The massive deal, which spurred gains on U.S., British and Australian markets when it was announced Thursday, will create the world’s largest aluminum company, and ended U.S. rival Alcoa Inc.’s hostile bid for the Canadian company.
Rio Tinto’s price defied others in the sector and fell, amid profit taking and as some analysts said the $101-per-share cash- only offer was too high. Rio Tinto closed 2.45 percent down at 102.30 Australian dollars ($88.29) in Australian trading on Friday.
Alcoa withdrew its offer for Alcan after the friendly Rio Tinto bid was announced. The price was about one-third more than Alcoa’s $28 billion offer.
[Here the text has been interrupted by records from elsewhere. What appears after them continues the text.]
| crystal | space group | system | theory | remark | result |
|---|---|---|---|---|---|
| lithium hafnium telluride (Li2HfTe3) | C2/m | interstitial tellurium (Te_i), in the growth regime where the defect forms most readily | ML-r²SCAN with HSE06 band edges | further charges may be stable | formation energy with Fermi level in mid gap 2.11 eV |
| lead tantalum oxide (Pb5Ta4O15) | P-3m1 | antisite lead on the tantalum sublattice (Pb_Ta), in the growth regime where the defect forms most readily | ML-r²SCAN with HSE06 band edges | further charges may be stable | formation energy with Fermi level in mid gap 0.91 eV |
| barium tin arsenide (BaSnAs2) | I-42d | antisite tin on the barium sublattice (Sn_Ba), in the growth regime where the defect forms most readily | ML-r²SCAN with HSE06 band edges | further charges may be stable | formation energy with Fermi level in mid gap 0.88 eV |
| LaOS | Cmce | bromine substitutional on oxygen (Br_O), in the growth regime where the defect forms most readily | ML-r²SCAN with HSE06 band edges | further charges may be stable | formation energy with Fermi level in mid gap 3.45 eV |
| SrTe2As2 | P-3m1 | antisite strontium on the tellurium sublattice (Sr_Te), in the growth regime where the defect forms most readily | ML-r²SCAN+rVV10 with HSE06 band edges | further charges may be stable | formation energy with Fermi level in mid gap 2.14 eV |
| ordered Ge0.5Si0.5P | R3m | nickel at an interstitial site (Ni_i) | an ML model of the study of a defect (r²SCAN+rVV10, against HSE06's band edges, with one trapped carrier's self-interaction removed) | further charges may be stable | defect's formation energy in mid-gap, under the growth that favours it 1.45 eV |
| strontium zinc oxysulfide (SrZnOS) | P63mc | thallium substitutional on strontium (Tl_Sr) | an ML model of the study of a defect (r²SCAN, against HSE06's band edges, with one trapped carrier's self-interaction removed) | further charges may be stable | defect's formation energy in mid-gap, under the growth that favours it 1.25 eV |
| CuMg2InTe4 | I-42m | interstitial H | an ML model of the study of a defect (r²SCAN+rVV10, against HSE06's band edges) | further charges may be stable | defect's formation energy in mid-gap, under the growth that favours it 1.85 eV |
| Ga3AlN4 | Cm | Hg on Al's site, in the growth that favours it most | ML-r²SCAN with HSE06 band edges | further charges may be stable | formation energy with Fermi level in mid gap 4.22 eV |
| antimony tritelluride (Sb2Te3) | R-3m | aluminum substitutional on antimony (Al_Sb), in the growth regime where the defect forms most readily | ML-r²SCAN+rVV10 with HSE06 band edges | further charges may be stable | formation energy with Fermi level in mid gap 0.13 eV |
| Li3Sc4Ga2Ge6N15 | R3c | antisite lithium on the germanium sublattice (Li_Ge), in the growth regime where the defect forms most readily | ML-r²SCAN with HSE06 band edges | further charges may be stable | formation energy with Fermi level in mid gap 2.82 eV |
| cubic strontium metagermanate | - | vanadium substitutional on germanium | an ML model of the study of a defect (r²SCAN, against HSE06's band edges, with one trapped carrier's self-interaction removed) | further charges may be stable | defect's formation energy in mid-gap, under the growth that favours it -0.71 eV |
| lanthanum bismuth telluride (La4Bi2Te3) | P-3m1 | iron at an interstitial site (Fe_i) | an ML model of the study of a defect (r²SCAN+rVV10, against HSE06's band edges) | further charges may be stable | defect's formation energy in mid-gap, under the growth that favours it 1.64 eV |
| V2O5 | Pmmn | Mo on V's site, in the growth that favours it most | ML-r²SCAN+rVV10 with HSE06 band edges | further charges may be stable | formation energy with Fermi level in mid gap -0.89 eV |
| BeCN2 | I-4m2 | hydrogen at an interstitial site (H_i) | an ML model of the study of a defect (r²SCAN, against HSE06's band edges) | further charges may be stable | defect's formation energy in mid-gap, under the growth that favours it 1.94 eV |
| Ba5Ta4O15 | P-3m1 | Te on O's site, in the growth that favours it most | ML-r²SCAN with HSE06 band edges | further charges may be stable | formation energy with Fermi level in mid gap 2.40 eV |
| BaSr3F8 | Pm-3m | La on Sr's site, in the growth that favours it most | ML-r²SCAN with HSE06 band edges | further charges may be stable | formation energy with Fermi level in mid gap -2.71 eV |
| Bi2Si4O11 | P-1 | interstitial oxygen (O_i), in the growth regime where the defect forms most readily | ML-r²SCAN+rVV10 with HSE06 band edges | further charges may be stable | formation energy with Fermi level in mid gap 1.71 eV |
| InAl3As4 | P-43m | interstitial Al, in the growth that favours it most | ML-r²SCAN+rVV10 with HSE06 band edges | further charges may be stable | formation energy with Fermi level in mid gap 3.46 eV |
| ZnSiAsP | I212121 | antisite arsenic on the phosphorus sublattice (As_P), in the growth regime where the defect forms most readily | ML-r²SCAN with HSE06 band edges | further charges may be stable | formation energy with Fermi level in mid gap -0.02 eV |
| ordered Cd0.5Zn0.5Te | P-4m2 | vanadium substitutional on zinc, in the growth regime where the defect forms most readily | ML-r²SCAN+rVV10 with HSE06 band edges | further charges may be stable | formation energy with Fermi level in mid gap 1.03 eV |
| wurtz-stannite Cu2MgSiS4 | - | phosphorus substitutional on silicon (P_Si), in the growth regime where the defect forms most readily | ML-r²SCAN with HSE06 band edges | further charges may be stable | formation energy with Fermi level in mid gap 1.77 eV |
| ZnInSbTe | Pca21 | indium monovacancy (V_In), in the growth regime where the defect forms most readily | ML-r²SCAN+rVV10 with HSE06 band edges | further charges may be stable | formation energy with Fermi level in mid gap 1.74 eV |
| cadmium iron oxide (CdFe2O4) | Imma | fluorine substitutional on oxygen (F_O), in the growth regime where the defect forms most readily | ML-r²SCAN with HSE06 band edges | further charges may be stable | formation energy with Fermi level in mid gap -0.10 eV |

| Crystal | Space group | Case | Method | Remark | Result |
|---|---|---|---|---|---|
| Sr2GaNbO6 | I4/m | (310) surface, from the bulk band edges | ML-DFT (r2SCAN) | - | ionization potential 6.8 eV |
| Tl(0001) on Sc2O3(110) (bixbyite structure) | - | - | ML-r2SCAN+rVV10 with HSE06 band edges | - | electron barrier 2.2 eV |
| Pn-3m Cu2O(110) on Fd-3m Ge(111) | - | - | ML-r2SCAN+rVV10 with HSE06 band edges | - | valence offset (film less substrate) -1.1 eV |
| Bi₁₀Cd₆Ba₁₁O₂ | P2/c, #13 | - | ML-rev-vdW-DF2 | - | predicted band gap 0.0 eV |
| Dy8SnSb3Te4 | R-3m | - | ML-r2SCAN+rVV10 | - | plasma frequency 4.0 eV |
| glassy SiAlGeOx (Si:Al:Ge = 72:17:11) | - | - | ML-r2SCAN+rVV10 | a learned potential made the glass | Young's modulus 68 GPa |
| GaRb₈O₄ | P1, #1 | (1-13) facet | ML-DFT (r2SCAN) | - | work function 2.0 eV |
| HgScTl5Be2Al3 | C2 | - | ML-DFT (r2SCAN) | - | predicted band gap 0.0 eV |
| BaPdAs2O8 | P-3 | at 300 K | ML-DFT (r2SCAN) | - | isotopically pure lattice thermal conductivity 2.5 W/(m K) |
| ScCa₂NaO₄ | I4/mmm, #139 | scandium self-interstitial (Scᵢ) | ML-r2SCAN with HSE06 band edges | further charges may be stable | transition level above valence band (0/-1) 5.2 eV |
| ZnV2O6 | Pbcn | - | ML-r2SCAN+U, with HSE06's ε∞ | - | static dielectric constant 27 |
| BeB12H12 | C2/c | (20-1) surface, from the bulk band edges | ML-DFT (r2SCAN) | - | ionization potential 7.7 eV |
| C2/m Ni3Sn4(100) on F-43m ErAuSn(100) | - | - | ML-r2SCAN+rVV10 | this method failed a lab check | work of separation 2.4 J/m² |
| LiNaKAs | P6₃mc, #186 | vacancy on the arsenic sublattice (V_{As}) | ML-r2SCAN with HSE06 band edges | further charges may be stable | transition level above valence band (0/-1) 1.6 eV |
| glassy Hf-Al-Si-O-N (cation ratio Hf:Al:Si = 77:17:6, N/(N+O) = 0.81) | - | - | ML-r2SCAN+rVV10 | a learned potential made the glass | Young's modulus 177 GPa |
| CrV₃Nb₂Ta₂O₁₇ | I222, #23 | - | ML-hybrid DFT (HSE06) | - | formation energy -2.7 eV/atom |
| SrAu₂S₄O₁₆ | C2/c, #15 | - | ML-r2SCANh | - | static dielectric constant 5.5 |
| SnCoV | F-43m, #216 | temperature: 300 | ML-DFT (r2SCAN) | - | mean lattice thermal conductivity with one isotope of each element at 300 K by the Boltzmann equation in r2SCAN 19 W/(m K) |
| TiLaGe | P4/nmm, #129 | pair of La_Ti and Ti_La antisite defects, charge: 0 | ML-DFT (r2SCAN) | - | energy to exchange two nearby atoms 2.5 eV |
| amorphous Ga59Al31In10 oxide | - | - | ML-r2SCAN+rVV10 | a learned potential made the glass | Young's modulus 126 GPa |
| Nb-terminated aluminium diboride-structured NbB₂ (0001) covered by CuPd (110) | - | - | ML-r2SCAN+rVV10 | this method failed a lab check | work of separation 4.8 J/m² |
| Ga₁₀MgO₁₆ | Cm, #8 | temperature: 300 | ML-DFT (r2SCAN) | - | mean lattice thermal conductivity with one isotope of each element at 300 K by the Boltzmann equation in r2SCAN 13 W/(m K) |
| amorphous B66Mg27Si7 oxide | - | - | ML-DFT (r2SCAN) | a learned potential made the glass | static dielectric constant 5.3 |
| SrCaC₂O₆ | I4mm, #107 | pair of Ca_Sr and Sr_Ca antisite defects, charge: 0 | ML-DFT (r2SCAN) | - | energy to exchange two nearby atoms 0.1 eV |
| In2HfF6 | Fmmm | (010) surface, from the bulk band edges | ML-hybrid DFT (HSE06) | - | ionization potential 5.3 eV |
| glassy Si-Zr-Ta-O-N (cation ratio Si:Zr:Ta = 87:7:6, N/(N+O) = 0.37) | - | - | ML-DFT (r2SCAN) | a learned potential made the glass | static dielectric constant 7.0 |
| GeS | Cmcm, #63 | - | ML-rev-vdW-DF2 | - | predicted band gap 0.1 eV |
| BeSiAsAl | Cc, #9 | oxygen atom occupying an aluminum lattice site (O_{Al}) | ML-r2SCAN with HSE06 band edges | further charges may be stable | transition level above valence band (0/-1) 0.6 eV |
| ReBiCaO₆ | P-42₁m, #113 | 300 K | ML-DFT (r2SCAN) | - | isotopically pure lattice thermal conductivity 1.2 W/(m K) |
| C₁₀H₆CdN₁₂ | I4₁/amd, #141 | - | ML-r2SCAN+rVV10 | - | electron effective mass 8 m_e |
| BiCa₄SbI₂ | Cmm2, #35 | - | ML-r2SCAN+rVV10 | - | static dielectric constant 13 |
| Mo₂Zr₉Ba₁₂O₃₆ | Cmmm, #65 | - | ML-DFT (r2SCAN) | - | bulk modulus 152 GPa |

Analysts said the huge price tag was designed to knock Alcoa out of the fight, though some said it may be too much.
Rio Tinto chief executive Tom Albanese disagreed.
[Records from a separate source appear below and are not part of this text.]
Task: estimate the ML-DFT (r2SCAN) result for Al3 Mn6 Mo6 S16 Te2 in C2/c, No. 15.
Answer: distance to the next valence band of its spin 0.010 eV

Q: What does ML-r2SCAN+U give for Cr2 Gd1 La1 O8 in P31m, No. 157?
A: The distance to the next valence band of its spin is 0.066 eV.

Task: estimate the ML-DFT (r2SCAN) result for Cs3ScCr2S6 in C2/m.
Answer: distance to the next valence band of its spin 0.005 eV

Task: estimate the ML-r2SCAN+rVV10 result for C14H12LiP6NiO2 in C2/c, No. 15.
Answer: distance to the next valence band of its spin 0.015 eV

Task: estimate the ML-r2SCAN+U result for Cr3 Na3 O8 Sn1 in R-3m, No. 166.
Answer: distance to the next valence band of its spin 0.010 eV

Q: What does ML-r2SCAN+U+rVV10 give for RbMn2PaBr6 in R-3?
A: The distance to the next valence band of its spin is 0.500 eV.

Q: What does ML-r2SCAN+U give for Na2AlTl2CrF12 in C2/c?
A: The distance to the next valence band of its spin is 0.007 eV.

Q: What does ML-r2SCAN+rVV10 give for Cs2Li2US4 in C2/m?
A: The distance to the next valence band of its spin is 0.273 eV.

Task: estimate the ML-r2SCAN+rVV10 result for C4H4CoFe2O6V2 in C2/c, No. 15.
Answer: distance to the next valence band of its spin 0.007 eV

Q: What does ML-DFT (r2SCAN) give for Mg16 Ni1 O48 Ti15 in R3, No. 146?
A: The distance to the next valence band of its spin is 0.014 eV.

Task: estimate the ML-r2SCAN+U result for Ag2 F4 Fe1 in I4/mmm, No. 139.
Answer: distance to the next valence band of its spin 1.020 eV

Q: What does ML-DFT (r2SCAN) give for Mo1 O6 Pd1 Sn1 in P-31c, No. 163?
A: The distance to the next valence band of its spin is 0.004 eV.

Q: What does ML-r2SCAN+U give for Mn15 O24 Pu1 in P1, No. 1?
A: The distance to the next valence band of its spin is 0.060 eV.

Task: estimate the ML-r2SCAN+U+rVV10 result for As1 Br24 Fe3 Ir4 in C2, No. 5.
Answer: distance to the next valence band of its spin 0.026 eV

Task: estimate the ML-r2SCAN+U result for LiIn2UBr6 in R3.
Answer: distance to the next valence band of its spin 0.003 eV

Task: estimate the ML-r2SCAN+rVV10 result for NiH17C19N7O6 in C2/m, No. 12.
Answer: distance to the next valence band of its spin 0.225 eV

Q: What does ML-r2SCAN+rVV10 give for C2H8Br3MnN in P2_1/c, No. 14?
A: The distance to the next valence band of its spin is 0.003 eV.

Task: estimate the ML-r2SCAN+U result for Ca3Ni2Si4O14 in C2/c.
Answer: distance to the next valence band of its spin 0.003 eV

Q: What does ML-r2SCAN+U give for Na1 O12 Sb4 V1 in C2/c, No. 15?
A: The distance to the next valence band of its spin is 0.003 eV.

Task: estimate the ML-r2SCAN+U result for As6 Fe2 O24 Sn1 Ti3 in P1, No. 1.
Answer: distance to the next valence band of its spin 0.488 eV

Q: What does ML-r2SCAN+rVV10 give for Ce2 Cs2 O3 Te1 in P3m1, No. 156?
A: The distance to the next valence band of its spin is 0.060 eV.

Q: What does ML-r2SCAN+U give for RbPbCeCl6 in P321?
A: The distance to the next valence band of its spin is 0.488 eV.

Task: estimate the ML-r2SCAN+rVV10 result for Ce1 Np3 Se8 Tl4 in R-3m, No. 166.
Answer: distance to the next valence band of its spin 0.059 eV

Task: estimate the ML-DFT (r2SCAN) result for Cr1 N5 Zn6 in P6_3/mcm, No. 193.
Answer: distance to the next valence band of its spin 0.007 eV

Task: estimate the ML-r2SCAN+U+rVV10 result for Tl2CrI3F in Cmmm.
Answer: distance to the next valence band of its spin 0.570 eV

Q: What does ML-DFT (r2SCAN) give for F6 Hg1 Ru1 in P-1, No. 2?
A: The distance to the next valence band of its spin is 0.728 eV.

Task: estimate the ML-r2SCAN+U result for Bi1 Cr2 O6 Y1 in R3, No. 146.
Answer: distance to the next valence band of its spin 0.066 eV

Task: estimate the ML-r2SCAN+rVV10 result for Cr1 Ge1 O3 in P2_1/m, No. 11.
Answer: distance to the next valence band of its spin 0.210 eV

Task: estimate the ML-DFT (r2SCAN) result for Ba2 Ir1 O6 Zn1 in Fm-3m, No. 225.
Answer: distance to the next valence band of its spin 0.147 eV

Task: estimate the ML-r2SCAN+U+rVV10 result for Br6 Ce1 K1 Rb2 in P2_1/c, No. 14.
Answer: distance to the next valence band of its spin 0.000 eV

Task: estimate the ML-DFT (r2SCAN) result for Cu1 S3 Sc1 Sr1 in P2_1/m, No. 11.
Answer: distance to the next valence band of its spin 0.176 eV

Task: estimate the ML-DFT (r2SCAN) result for Gd4 Ni3 O9 in R3, No. 146.
Answer: distance to the next valence band of its spin 0.021 eV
Task: estimate the ML-r²SCAN result for Sr<sub>4</sub>DyZn<sub>3</sub>Ga (P-6m2).
Answer: intrinsic resistivity at 300 K 79 uOhm cm

Q: What does ML-r²SCAN give for Ca2PtAgC (P4/mmm)?
A: The E<sub>f</sub> is -0.41 eV atom⁻¹.

Task: estimate the ML-r²SCAN+rVV10 result for Li2MnP2S6 (P21/c) (at 300 K).
Answer: κ<sub>lat</sub> without phonon-isotope scattering 1.64 W/m·K

Q: What does ML-r²SCAN with HSE06's shift give for amorphous Lu67La33 oxynitride with 24% N (remark: a learned potential made the glass; this method failed a lab check)?
A: The predicted Tauc gap is 3.28 eV.

Q: What does ML-r²SCAN with HSE06 band edges give for an As dopant on a Te site in Zn<sub>3</sub>TeS<sub>2</sub> (Cc) (remark: further charges may be stable)?
A: The transition level ε(0/-1) measured from the VBM is 0.41 eV.

Q: What does ML-r²SCAN give for ordered UAg<sub>3</sub>Sn<sub>1.2</sub>Ge<sub>0.8</sub>S<sub>6</sub> (C2/m)?
A: The effective mass (holes) is 3.4 m_0.

Task: estimate the ML-r²SCAN with HSE06 band edges result for Br on O's site in Fr10ZnSnGe4O15 (C2221) (remark: further charges may be stable).
Answer: transition level ε(+1/0) measured from the VBM 2.21 eV

Task: estimate the ML-r²SCAN result for Cs<sub>4</sub>Ba<sub>5</sub>Cu<sub>6</sub>Ge<sub>5</sub>Se<sub>12</sub>S<sub>8</sub> (P4/mmm).
Answer: effective mass of electrons 0.53 m_0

formula; symmetry; system; functional; remark; result
C₄CsKN₄Ni; P1; -; ML-r2SCAN with spin–orbit coupling; -; spin-orbit-induced spin splitting in the conduction band 0.1 meV
C₁₇H₁₇NO₄Zn; C2; point defect V_N; ML-r2SCAN+rVV10 with HSE06 band edges; further charges may be stable; (0/-) CTL below the CBM 1.52 eV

Estimates from a network trained on simulations for known or invented materials:

With ML-HSE, we obtain for C11H8Br3O7Ir (space group No. 2) a predicted band gap of 3.04 eV.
# Surrogate-model predictions for known or invented materials (not simulated directly)

V5N4 (space group R-3), neutral N vacancy, N-rich | ML-r2SCAN meta-GGA | defect formation energy: 2.18 eV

“We’re very comfortable with the fact that we’ve found the right balance between the compelling offer for Alcan shareholders and an offer that’s consistent with our approach to value,” Albanese told Australian Broadcasting Corp. in an interview broadcast Friday.
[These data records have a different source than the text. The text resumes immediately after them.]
Neural-network predictions for materials that may not exist:

Ta5Nb4Au2 (P-1); ML-r2SCAN; plasma frequency 3.47 eV
TmPt2Sn (P2_1/m); ML-r2SCAN; plasma frequency 4.32 eV
ScNiMo (P-6m2); ML-r2SCAN; plasma frequency 4.49 eV
Al2Ni8GeB26 (P4/mbm); ML-r2SCAN; plasma frequency 2.63 eV
Y8P3NS4 (R-3m); ML-r2SCAN; plasma frequency 4.16 eV
Mg4Nb2Ir (R-3m); ML-r2SCAN; plasma frequency 3.84 eV
Ti7Mn9Al43Ga (Cccm); ML-r2SCAN; plasma frequency 1.88 eV
Y4PtGe3 (Pmm2); ML-r2SCAN; plasma frequency 2.92 eV
MgPd4Ag3 (I4/mmm); ML-r2SCAN; plasma frequency 5.52 eV
Ti8PtCu3 (P4/mmm); ML-r2SCAN; plasma frequency 3.31 eV
Ce4Y2Sn2GeAs3 (P4/mmm); ML-r2SCAN; plasma frequency 2.07 eV
MoTi2N (Cmmm); an ML model of the bands' velocities (r²SCAN, with PBEsol's spin-orbit correction); Drude plasma frequency calculated with r2SCAN 4.21 eV
La2Al3Co13Ni6 (P4mm); ML-r2SCAN; plasma frequency 2.94 eV
Cr3Mn4Ge4 (P-4m2); ML-r2SCAN; plasma frequency 2.59 eV
Pd7Zn12 (Pbam); ML-r2SCAN; plasma frequency 5.61 eV
CaY3Al2 (Pmma); ML-r2SCAN; plasma frequency 1.87 eV
HfIr2Al3 (C2/m); ML-r2SCAN; plasma frequency 3.41 eV
Sc8SnAs3Te4 (R-3m); ML-r²SCAN+rVV10; plasma frequency 3.38 eV
Pt2Zn8Al (C2/m); ML-r2SCAN; plasma frequency 6.04 eV
PtGe2S2 (R-3); ML-r²SCAN+rVV10; plasma frequency 1.24 eV
CaCuSb (P6_3/mmc); ML-r2SCAN; plasma frequency 0.62 eV
TaPt3 (I4/mmm); ML-r2SCAN; plasma frequency 4.34 eV
Au3Ca2YbBi3 (P4/mmm); ML-r²SCAN+rVV10; plasma frequency 3.24 eV
Sr2PdGa10 (I4/mmm); ML-r2SCAN; plasma frequency 4.74 eV
Hf6PdSb2 (P-62m); ML-r2SCAN; plasma frequency 3.45 eV
Sr2Rh4IrSb3 (P-4m2); ML-r2SCAN; plasma frequency 2.85 eV
Zr2CFe (R3m); ML-r2SCAN; plasma frequency 2.15 eV
TiV2Si (R-3m); ML-r2SCAN; plasma frequency 3.22 eV
CaNiGa2 (Cmcm); ML-r2SCAN; plasma frequency 4.93 eV
Y6Ga2AsS3 (C2/m); ML-r2SCAN; plasma frequency 2.63 eV
Ni6GaMn5 (Cmmm); ML-r2SCAN; plasma frequency 4.61 eV
Cr2MnGaN (Pmm2); ML-r2SCAN; plasma frequency 2.60 eV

Estimates, from a fitted model

Columns: ML-estimated atomic volume Ω [Å³]; ML-estimated θ_D [kelvin]; ML-estimated thermal conductivity [W/(m K)]; ML-estimated modulus of compression [GPa]; ML-estimated heat of formation [eV/atom]
Cs2As0.94P0.06H5O6 | 14.7, 211, 0.76, 20.0, -1.44
GaRbO2 | 16.4, 342, 4.24, 74, -2.14
Ru2SrSi2 | 18.1, 338, 23.8, 87, -0.70
YNaSe2O8 | 12.8, 391, 2.82, 80, -1.77
Sc2IrC2 | 13.1, 401, 18.0, 178, -0.67
VRb2NaO4 | 17.7, 280, 1.11, 37.5, -2.34
LiTl2I3 | 36, 108, 0.279, 16.1, -0.86
Nd2B5H9C4O15 | 10.3, 401, 2.42, 41.5, -1.90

The deal would put the Anglo-Australian diversified miner in a better position to capitalize on the rampant growth in China and India, he said.
“This is a very important transaction for Rio Tinto,” Albanese said. “As I look ahead … what we see in China (is that) there are three metals that are really being driven off of the growth that we’re seeing in … the industrialization, the urbanization in China, and those would be steel, copper and aluminum.”
Resources stocks drove Wall Street and London markets higher overnight, and the Australian bourse surged when it resumed trading for the first time since the Rio Tinto-Alcan announcement.
Shares in BHP Billiton Ltd., the world’s biggest mining company, surged more than 2 percent on Friday as the failure of Alcoa’s bid reignited speculation that the hunter of Alcan could become BHP’s prey. BHP closed up 1.14 percent at A$39.16.
The Alcan deal “reignited talk of further consolidation in the global resources sector,” said Josh Whiting, a senior dealer at CMC Markets. “Other possible resource stock marriages … include a BHP Billiton takeover of Alcoa, or locally an approach by Oxiana Resources for zinc miner Zinifex.”
Credit Suisse was another brokerage crunching numbers on a possible BHP tilt at Alcoa, saying such a tie-up could boost BHP’s earnings by up to 25 percent.
“Aluminum has been the worst-performing base metal in the last five years, but its prospects appear to be improving as supply growth from both China and Russia appears to be more muted than first anticipated,” Credit Suisse said.
Withdrawing his company’s $28 billion offer for Alcan, Alcoa chairman and chief executive Alain Belda said Rio Tinto’s offer “strongly reinforces our view of the underlying value in the aluminum industry and its bright prospects for the future.”
“However, at this price level, we have more attractive options for delivering additional value to shareholders,” he said.